Action item. The answer must consist of every line in the records that contains the word "work".

Saved entries:
DFT results

Calculations on Ca2Fe3O8 (C2, No. 5) with DFT-HSE06 yield an E_g (HSE06) of 2.03 eV. Calculations on diiron trioxide (C2/m, No. 12) with DFT-HSE06 yield an E_g (HSE06) of 3.16 eV. In experiments on Fe2O3 (α, corundum type, R-3c), the band gap is 2.1 eV. Calculations on MnP2O5F2 (C2, No. 5) with DFT-HSE06 yield an E_g (HSE06) of 6.10 eV. Calculations on Sr3CaTiO6 (R-3c, No. 167) with DFT-HSE06 yield an E_g (HSE06) of 4.65 eV.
Computed values

BEEF-vdW gives InGa$_3$N$_4$ (Pmm2) a mean atomic volume of 12.9 Å³/atom. DFT (PBEsol) gives Ba$_2$BO$_3$Br (P$\bar{3}$m1) an electron effective mass m* of 0.46 m₀. DFT (PBEsol) gives BaZrF6 (Fm-3m) a bulk modulus B$_0$ of 44 GPa. DFT (PBEsol) predicts that NaLiS (P4/nmm) has a mean atomic volume of 17.2 Å³/atom. hybrid DFT (HSE06) predicts that HfTa$_2$Ti$_3$N$_6$ (P$\bar{6}$m2) has a calculated electronic band gap of 0.00 eV. HSE12 predicts that Cs$_2$CaGeCl$_6$ (Fm$\bar{3}$m) has a calculated E$_g$^dir of 5.058 eV and a directional harmonic mean hole mass ⟨1/m$_h$*⟩⁻¹ of 1.116 m₀. SevenNet-0+D3(BJ) (machine-learned potential) gives ordered Sb2S0.5Se0.5Te2 (Cm, #8) a mean atomic volume of 29.3 Å³/atom. M08-HX predicts that TiSnO4 (I-4m2) (+4.5% biaxial strain in the (001) plane, other dimensions held) has a calculated E$_g$^dir of 7.345 eV. PET-OMat-S (machine-learned potential) predicts that In$_2$Sc$_2$AlN$_5$ (R3m) has a minimum optical phonon frequency ω$_{min}$ at the Γ point (imaginary modes negative) of 87.61 1/cm. DFT (r2SCAN) gives tin dichloride (P2$_1$/m) an ω$_{max}$(Γ) of the simulation cell of 234.3 1/cm. DFT (PBEsol) predicts that CaBeSbH (P3m1) has a bulk modulus B$_0$ of 57 GPa. DFT (PBEsol) gives CsNaS (P$\bar{6}$m2) a total (electronic + ionic) dielectric constant of 12.2. hybrid DFT (HSE06) predicts that Al$_4$AsS$_3$ (I4/mmm) has a mean atomic volume of 17.2 Å³/atom. DFT (r2SCAN) predicts that TiMo3 (Cmcm) has an electronic density of states near the Fermi level (within about 0.2 eV) of 0.724 states/eV per atom. hybrid DFT (HSE06) gives Ga$_3$AlN$_3$As (Pm) (-2.4% biaxial strain parallel to (001)) an elastic strain energy of 14.64 meV/atom and an avg. in-plane stress (+ = tension) of -7.302 GPa. DFT (PBEsol) predicts that monoclinic Cu2SiS3 (Cc) (+2.4% uniaxial strain along [001]) has a calculated E$_g$^dir of 1.017 eV. Measurements on unstrained Cu2SiS3 (Cc) find a band gap of 2.56 eV (powder).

compound & symmetry & theory & remark & net moment [μB/atom] \\
\hline
CuGeSbS4 & R3c, no. 161 & optB86b-vdW & - & 0.00 \\
Ge2MoS7 & C2, no. 5 & r2SCAN+rVV10 & - & 0.00 \\
YMoAlC & Pbcm & DFT-r2SCAN & - & 0.00 \\
Cu2VO3 & P-1, no. 2 & r2SCAN+U & the magnetic order is undecided & 0.17 \\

DFT results

compound, space group, theory, energy of formation [eV/atom]
SrThSb, "I4/mmm, tetragonal", r2SCAN+rVV10, -0.9
Zr3SnB5, "P-3m1, trigonal", DFT-r2SCAN, -0.9
LiCu2Te2, Pmma, DFT-r2SCAN, -0.4
Mg2AsBr, "I-42d, tetragonal", DFT-r2SCAN, -1.0
B9C3N8, R-3m, DFT-r2SCAN, -1.1
Na2ScHf2As3S2, "I4/mmm, tetragonal", r2SCAN+rVV10, -1.4
Zr3MoN4, "Pm-3m, cubic", DFT-r2SCAN, -1.5
YMg4Te6, "P-3m1, trigonal", DFT-r2SCAN, -1.1
L12 NiPt3, Pm-3m, DFT-r2SCAN, -0.1
ScZr3C3N, "P4/mmm, tetragonal", DFT-r2SCAN, -1.3
YNi3Rh3As4, "P-6m2, hexagonal", DFT-r2SCAN, -0.6
CaCoRuSi2, "P4/nmm, tetragonal", DFT-r2SCAN, -0.6
GaCr2RhO6, "C2/c, monoclinic", DFT-HSE06, -1.9
NaCu3Ti2Ta2O12, Pn-3, DFT-r2SCAN, -2.4
CuPS, "Pbcn, orthorhombic", DFT-r2SCAN, -0.3
Ba2ThPd3, "Immm, orthorhombic", DFT-r2SCAN, -0.6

Simulation summary

Q: What does r²SCAN+SOC give for RhPt2Cu4Ni in I4/mmm, #139 (-1.5% biaxial strain in the (001) plane)?
A: The theoretical band gap is 0.00 eV.

Q: What does EAM (force field) give for Co4Cu3 in I4/mmm, #139?
A: The lowest zone-center optical phonon frequency (negative if imaginary) is 77.63 cm^-1.

Q: What does HSE06 hybrid DFT give for RbLiWO4 in P31c, #159?
A: The density ρ is 4.301 g/cm^3, the avg. NN distance r_NN is 1.964 Å, the lattice constant a is 5.608 Å, the c lattice constant is 9.647 Å and the mean W-site bond distance (CN = 4) is 1.779 Å.

Q: What does DFT (PBEsol) give for V2Al in Cmcm, #63?
A: The cell volume per atom is 13.6 Å3/atom.

Q: What does DFT (PBEsol) give for KRhSe2 in R-3m, #166 (+2% uniaxial strain along [0001], other dimensions held)?
A: The theoretical band gap is 0.67 eV.

Q: What does DFT (PBEsol) give for YbFeIn5 in P4/mmm, #123 (remark: not the ground state; 4f moments left out)?
A: The net magnetic moment μ is 0.21 μB/atom.

Task: estimate the r2SCAN meta-GGA result for orthorhombic antiperovskite Sr3SiO (-1.2% biaxial strain in the (001) plane).
Answer: theoretical band gap 0.54 eV
When unstrained Sr3SiO (Pnma) is measured, the band gap is 0.84 eV (powder, diffuse reflectance).

Task: estimate the r2SCAN meta-GGA result for La2NiAlO6 in R-3, #148 (spins alternating (0001) planes).
Answer: cell volume per atom 11.1 Å3/atom

Task: estimate the HSE06 hybrid DFT result for α-NbO2 in I41/a (+1.2% shear strain between [001] and [110]).
Answer: theoretical minimum direct energy gap 1.602 eV, E(ε) − E(0) 0.505 meV atom⁻¹ and shear stress component 1.127 GPa

Task: estimate the r2SCAN meta-GGA result for BaSrAl4S8 in C222 (+2% biaxial strain in the (100) plane, other dimensions held).
Answer: theoretical minimum direct energy gap 4.262 eV

Task: estimate the DFT (PBEsol) result for LiAuH2S2 in Pm, #6 (at 12 GPa).
Answer: electron effective mass m* 0.35 m_0

Q: What does r2SCAN meta-GGA give for Ta2Nb2Ru5Co in P-1, #2?
A: The density ρ is 12.29 g/cm^3, the avg. NN distance r_NN is 2.606 Å, the lattice constant a is 6.811 Å, the unit-cell edge length b is 6.812 Å and the c lattice constant is 7.414 Å.

Task: estimate the r2SCAN meta-GGA result for Pt4CoCuAl6 in I4/mmm, #139 (+0.5% biaxial strain in the (001) plane).
Answer: lattice constant a 4.332 Å, c lattice constant 17.51 Å, density ρ 10.77 g/cm^3, avg. NN distance r_NN 2.576 Å, distance from aluminum to the closest atom in its first coordination shell 2.553 Å and first-shell Al bond distance (max.) 3.063 Å

Task: estimate the HSE06 hybrid DFT result for Ga2AlAsSe3 in Cm, #8.
Answer: lattice constant a 13.11 Å, unit-cell edge length b 3.893 Å, c lattice constant 6.854 Å, density ρ 4.594 g/cm^3, avg. NN distance r_NN 2.389 Å and β angle of the conventional unit cell 98.85 degrees

Task: estimate the DFT (PBEsol) result for Y2ScNi9 in R-3m, #166.
Answer: net magnetic moment μ 0.04 μB/atom

Q: What does PET-MAD-S 1.6 (machine-learned potential) give for GaAl2B2Sb5 in R3m, #160 (remark: without LO-TO splitting)?
A: The maximum zone-center phonon frequency (no LO-TO splitting) is 585 cm^-1.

Computed values

Crystal	Symmetry	Case	Theory	Remark	Result
Sr4BiAsO	I4mm	(110) surface, ending in half a plane of Sr over Sr2BiAsO, from the bulk band edges	HSE06	-	ionization energy 2.53 eV
CaCN2	R-3m	interstitial H, in the growth that favours it most	r2SCAN with HSE06 band edges	-	formation energy with Fermi level in mid gap 2.23 eV
o-HfO2	Pca21, no. 29	Ti_Hf-O_i pair	r2SCAN	Ti_Hf–O_i(-6) may not be converged	metastable transition level above valence band (-5/-6) 5.00 eV
Nb3Se2	I4/mmm, no. 139	-	r2SCAN+rVV10	-	layer strain when freed 0.0 %; layer spacing in the crystal 8.46 Å; shortest contact between layers 3.77 Å
Cl2I2Ta	Immm, no. 71	S_Cl center	r2SCAN+rVV10 with HSE06 band edges	-	emission width at 300 K (hole capture at charge -1) 0.34 eV
SrMoSiO5	C2/c	(110) surface, ending in Sr over O, from the bulk band edges	HSE06	-	ionization energy 1.68 eV
B2O6Zn3	P-1, no. 2	(110) facet, terminated by ZnO over ZnO2	r2SCAN	-	filled surface states above valence top 0.65 eV; tensile surface stress averaged over directions -0.3 N/m
B4Fe	Pnnm, no. 58	(101) facet, terminated by B over B and Fe	r2SCAN	-	tensile surface stress averaged over directions 1.9 N/m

Computed values

Within r2SCAN-L, the (001) surface of LaIrIn2 (space group Cmcm) (16.3 Å film) is found to have a DOS near E$_{F}$ (about ±0.2 eV) of 0.581 states/eV per atom.

Within r2SCAN-L, Ga$_{3}$PdSc$_{4}$ (space group Pmm2) is found to have a DOS near E$_{F}$ (about ±0.4 eV) of 0.757 states/eV per atom.

Within OFR2, Cd substituting for Mg in MgY4Ga3 (space group P4/mmm) (1 in 4) is found to have a DOS near E$_{F}$ (about ±0.4 eV) of 0.554 states/eV per atom.

As measured, YTaO4 (phase not stated) has an optical gap of 5.0 eV (luminescence excitation spectrum). Within GGA-PBEsol, T-yttrium tantalate (space group I4$_{1}$/a) is found to have a calculated E$_{g}$ of 4.3 eV.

First-principles data

NbCoAl (space group Pnma), (010) surface, 3.9 Å film | r²SCAN | mean NN distance 2.385 Å | slab thickness between the outermost nuclei 2.414 Å | smallest interatomic separation 2.333 Å
Fr1 Sc1 Se2 (space group P6_3/mmc, hexagonal), (11-20) surface, 8.0 Å film | HSE06 | mean NN distance 2.853 Å | slab thickness between the outermost nuclei 7.578 Å | smallest interatomic separation 2.556 Å
cadmium(II) oxide (CdO) (space group I4/m, tetragonal), (101) surface, 10.4 Å film | HSE06 | mean NN distance 2.080 Å | slab thickness between the outermost nuclei 8.738 Å | smallest interatomic separation 2.020 Å
Pt3 Ti1, (100)-oriented film, about 8 Å thick, with Ni for the outermost Pt | GGA-PBEsol | mean NN distance 2.479 Å | distance between the outermost atomic planes 5.313 Å | distance from a substituent to the closest unsubstituted atom of the slab 2.445 Å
Formula, Space group, Method, ΔEf [eV/atom]
AlGa4NP4, Cm, r2SCAN meta-GGA, -0.52
TiVC2, P6_3/mmc, GGA-PBEsol, -0.69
Calculated properties

formula  space group  theory  result  experiment
Mg11(CN2)9(OH)2Cl2  P-3m1  HSE06 hybrid DFT  theoretical least direct gap 2.73 eV  -
ZnS  Cmcm  HSE06 hybrid DFT  theoretical least direct gap 3.33 eV  ZnS (β, F-43m): band gap = 3.6 eV (0 K)
Na3SeF  P4/mbm  HSE06 hybrid DFT  theoretical least direct gap 3.29 eV; theoretical band gap with spin-orbit coupling 3.28 eV  -
Bi2SnTeO8  P-1  HSE06 hybrid DFT  theoretical least direct gap 4.31 eV; theoretical band gap with spin-orbit coupling 4.04 eV; density 8.22 g/cm³; energy above competing phases -13 meV/atom  -
NaB3N  P-3m1  HSE06 hybrid DFT  theoretical least direct gap 2.45 eV  -
ZnBeSe2  P-4m2  HSE06 hybrid DFT  theoretical least direct gap 3.57 eV; theoretical band gap with spin-orbit coupling 3.40 eV  -
CaIn2Se4  Pnma  HSE06+D3  theoretical least direct gap 1.73 eV; theoretical band gap with spin-orbit coupling 1.59 eV; density 5.88 g/cm³; energy above competing phases 0 meV/atom  -
BeAl2SnAs4  Pmn21  HSE06 hybrid DFT  theoretical least direct gap 1.64 eV  -
K2Mo3Se4  Pm-3m  r2SCAN meta-GGA  theoretical least direct gap 0.38 eV  -
CsRbTaVN4  I-4  HSE06 hybrid DFT  theoretical least direct gap 2.24 eV; theoretical band gap with spin-orbit coupling 2.14 eV  -
CaMg2PN  Imma  r2SCAN meta-GGA  theoretical least direct gap 1.14 eV  -
ordered Ga0.5Al0.5Te  P-6m2  HSE06 hybrid DFT  theoretical least direct gap 1.58 eV; theoretical band gap with spin-orbit coupling 0.90 eV  -
Rb3AuO  Pnma  HSE06 hybrid DFT  theoretical least direct gap 1.11 eV; theoretical band gap with spin-orbit coupling 1.04 eV  -
MgZn2Te3  Cc  HSEsol  theoretical least direct gap 2.51 eV; theoretical band gap with spin-orbit coupling 2.21 eV; density 5.03 g/cm³; energy above competing phases 12 meV/atom  -
Be7C2N2  Pmma  HSE06 hybrid DFT  theoretical least direct gap 2.31 eV  -
BaPdS  I4/mmm  HSE06 hybrid DFT  theoretical least direct gap 0.86 eV; theoretical band gap with spin-orbit coupling 0.74 eV  -
Cs2SrF4  Pbam  r2SCAN+rVV10  theoretical least direct gap 6.31 eV  -
scheelite-type BaMoO4  -  r2SCAN meta-GGA  theoretical least direct gap 4.51 eV  optical gap = 4.5 eV (scheelite, powder, ball-milled 5 h at 500 rpm, crystallite size 24 nm, UV-Vis absorption)
Ba9Bi2Te6  Cmcm  HSE06 hybrid DFT  theoretical least direct gap 1.23 eV; theoretical band gap with spin-orbit coupling 0.97 eV  -
PbSn3(SO4)4F8  P1  HSE06 hybrid DFT  theoretical least direct gap 3.50 eV  -
ordered Hg0.5Zn0.5Se  I-42d  HSE06 hybrid DFT  theoretical least direct gap 1.00 eV  -
TaMoO4  P-1  HSE06 hybrid DFT  theoretical least direct gap 2.48 eV; density 7.11 g/cm³  -
marcasite LiO2  Pnnm  r2SCAN meta-GGA  theoretical least direct gap 0.57 eV  -
CdZn4Se5  I-4  HSE06 hybrid DFT  theoretical least direct gap 2.24 eV; theoretical band gap with spin-orbit coupling 2.10 eV  Cd0.2Zn0.8Se (alloy, zincblende, F-43m): band gap = 2.37 eV (film, 300 K, spectroscopic ellipsometry)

Computed values

Pd₆In₃Sn₅ intermetallic (space group Cm, #8) by r2SCAN → average distance d_avg from In to the 6 nearest atoms 2.830 Å, average distance d_avg from Sn to the 6 nearest atoms 2.810 Å
BaRh3Ge2 (space group P6/mmm), La substituting for Ba, 1 in 6 by r2SCAN → unit cell dimension a 5.835 Å, lattice parameter c 3.693 Å, avg. dopant–NN distance (20 neighbors) 3.422 Å, change in cell volume per atom -0.777 %
lithium copper silver oxide Li₁₀CuAgO₈ (space group C2/m, #12) by PBEsol+U+D3(BJ) (remark: doubtful: it includes the strain energy of another functional's geometry) → mixing enthalpy with respect to C2/m Li₅CuO₄ and C2/m Li₅AgO₄ 3.427 meV/atom
NaBH₃ (space group P-1, #2) by r2SCAN → formation energy -0.36 eV per atom
Sr₂Sb₂Te (space group I4/mmm, #139) by SevenNet-0 (machine-learned potential) → bulk modulus 32 GPa
Sc₄Cu₃AuGa₄ intermetallic (space group Pm, #6) by LDA → DOS within ~0.4 eV of EF 0.597 states/eV per atom
titanium nitride Ti₄N₃ (space group R-3m, #166), (11-20) surface plane, film 5.9 angstroms in thickness by HSE06 → work function 3.03 eV
Zr4Mn (space group I4/m), (110) surface, 11.0 Å film by vdW-DF-C09 → work function 2.99 eV
InSnSb (space group P3m1) by SevenNet-l3i5 (machine-learned potential) → elastic constant C44 16.14 GPa, νH 0.340, polycrystalline longitudinal sound velocity 2.615 km/s, vt (polycrystal) 1.289 km/s, θD^el 137.3 K
Ti₅Ga₃ intermetallic (space group I4/mcm, #140), (101) surface plane, film 8.9 angstroms in thickness by HSE06 → calculated bandgap energy 0.00 eV
Mg3Pt12Ag (space group P4/mmm) by optB88-vdW → DOS within ~0.4 eV of EF 0.779 states/eV per atom
strontium calcium oxide SrCa₅O₆ (space group C2/m, #12), (010) surface plane, film 10.3 angstroms in thickness by rigid-ion Morse (force field) → E_surf 1.49 J m-2
HfPt₄Se₉Te (space group P3m1, #156), neutral Pt vacancy (site 4 of 4), periodic cell with 45 atoms by rev-vdW-DF2 → DOS within ~0.4 eV of EF 0.330 states/eV per atom
Pt₂Sn₃ intermetallic (space group R-3c, #167) by r2SCAN → unit cell dimension a 6.830 Å, lattice parameter c 17.03 Å
barium copper cadmium sulfide Ba₂Cu₂Cd₂S₅ (space group C2/m, #12), (100) surface plane, film 13.2 angstroms in thickness by HISS+SOC → ionization energy 4.71 eV
Y₄Nb₂Ir₈GaSi₅ (space group C2, #5), small pair separation by HSE06 (remark: doubtful: it includes the strain energy of another functional's geometry) → pairwise interaction energy ΔE_int (positive = repulsive) 0.095 eV
MnFe₅PdNi₃ intermetallic (space group P4mm, #99), Al substitutional on Ni (site 2 of 3), doped with 6.67% aluminum by SOGGA → DOS within ~0.4 eV of EF 0.976 states/eV per atom, degree of spin polarisation around EF -32.13 %, M_tot per cell 93.23 μB, maximum spin magnetic moment on a single atom 3.011 μB
barium tin germanide Ba₅SnGe₂ (space group Fmmm, #69), Cu substitutional on Ge, 1 in every 8 substituted by PBEsol (remark: doubtful: two programs disagree under PBEsol) → M_tot per cell 1.123 μB
CsVSSe₂ (space group P-1, #2), (100) surface plane, film 10.9 angstroms in thickness by HSE06 → maximum spin magnetic moment on a single atom 1.427 μB
calcium yttrium silver sulfide CaYAgS₃ (space group P2₁/m, #11), (100) surface plane, film 14.6 angstroms in thickness by HSE06 → EA 4.19 eV
BaZnOS (barium zinc oxysulfide) (space group Pca2₁, #29), neutral Ba vacancy, periodic cell with 32 atoms by SOGGA → M_tot per cell 2 μB, maximum spin magnetic moment on a single atom 0.340 μB
Ni₂B (dinickel boride) (space group Pnma, #62), (001) surface plane, film 9.3 angstroms in thickness by LDA (remark: doubtful: it includes the strain energy of another functional's geometry) → E_surf 2.61 J m-2
magnesium ruthenium cobalt silicide MgRuCoSi (space group F-43m, #216), (110) surface plane, film 10.3 angstroms in thickness by PBEsol → E_surf 1.92 J m-2
Ir₂O₂F₃, thin film exposing the (001) face, film thickness ~11 Å, plane indexed on the ordered lattice by HSE06 → work function 6.36 eV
Calculated properties

acetic acid adsorbed on hydroxylated monoclinic HfO2(-111), with 2.3 terminal OH and 2.3 bridging OH per nm², molecular adsorbate, areal density 0.76 nm⁻²; r2SCAN+rVV10 (remark: at best metastable, as a reacted form is lower in r2SCAN+rVV10); minimum O-Hf distance between adsorbate O and surface Hf 2.18 Å; shortest hydrogen bond (O-H···O), adsorbate H to acceptor 1.37 Å; largest-magnitude change in O-H bond length on adsorption (signed) 0.119 Å; largest-magnitude change in C-O bond length on adsorption (signed) -0.076 Å; largest-magnitude change in C-H bond length on adsorption (signed) 0.007 Å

Calculated properties

According to r2SCAN+D3(BJ), GaInTe$_{2}$S (Cm) has a mean bond length at the Te site for 2-fold coordination of 2.715 Å and a mean bond length at the S site for 2-fold coordination of 2.459 Å.
According to HSE, ordered Ga$_{2}$Te$_{2.5}$Se$_{0.5}$ (P1) has a mean bond length at the Te site for 2-fold coordination of 2.644 Å.
At the GGA-PBEsol level, SnIn$_{2}$Te$_{2}$S$_{3}$ (P1) shows a mean bond length at the Te site for 2-fold coordination of 2.768 Å.
According to HSE, AlGaTe$_{3}$ (Cc) has a mean bond length at the Te site for 2-fold coordination of 2.628 Å.
According to r²SCAN, PbK$_{2}$STe (P2$_{1}$/m) has a mean bond length at the Te site for 2-fold coordination of 3.087 Å.
According to HSE, Ba2Ga4Te5Se3 (Pm) has a mean bond length at the Te site for 2-fold coordination of 2.633 Å and a mean bond length at the Se site for 2-fold coordination of 2.439 Å.
At the GGA-PBEsol level, In2SnTe3S2 (P1) shows a mean bond length at the Te site for 2-fold coordination of 2.772 Å.
According to r²SCAN, Ti2Sn2TeS3Se4 (P1) has a mean bond length at the Te site for 2-fold coordination of 2.683 Å.
At the HSE level, ordered Ga$_{2}$Te$_{0.5}$Se$_{2.5}$ (P1) shows a mean bond length at the Te site for 2-fold coordination of 2.534 Å.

Task result.
titanium nitride Ti₄N₃ (space group R-3m, #166), (11-20) surface plane, film 5.9 angstroms in thickness by HSE06 → work function 3.03 eV
Zr4Mn (space group I4/m), (110) surface, 11.0 Å film by vdW-DF-C09 → work function 2.99 eV
Ir₂O₂F₃, thin film exposing the (001) face, film thickness ~11 Å, plane indexed on the ordered lattice by HSE06 → work function 6.36 eV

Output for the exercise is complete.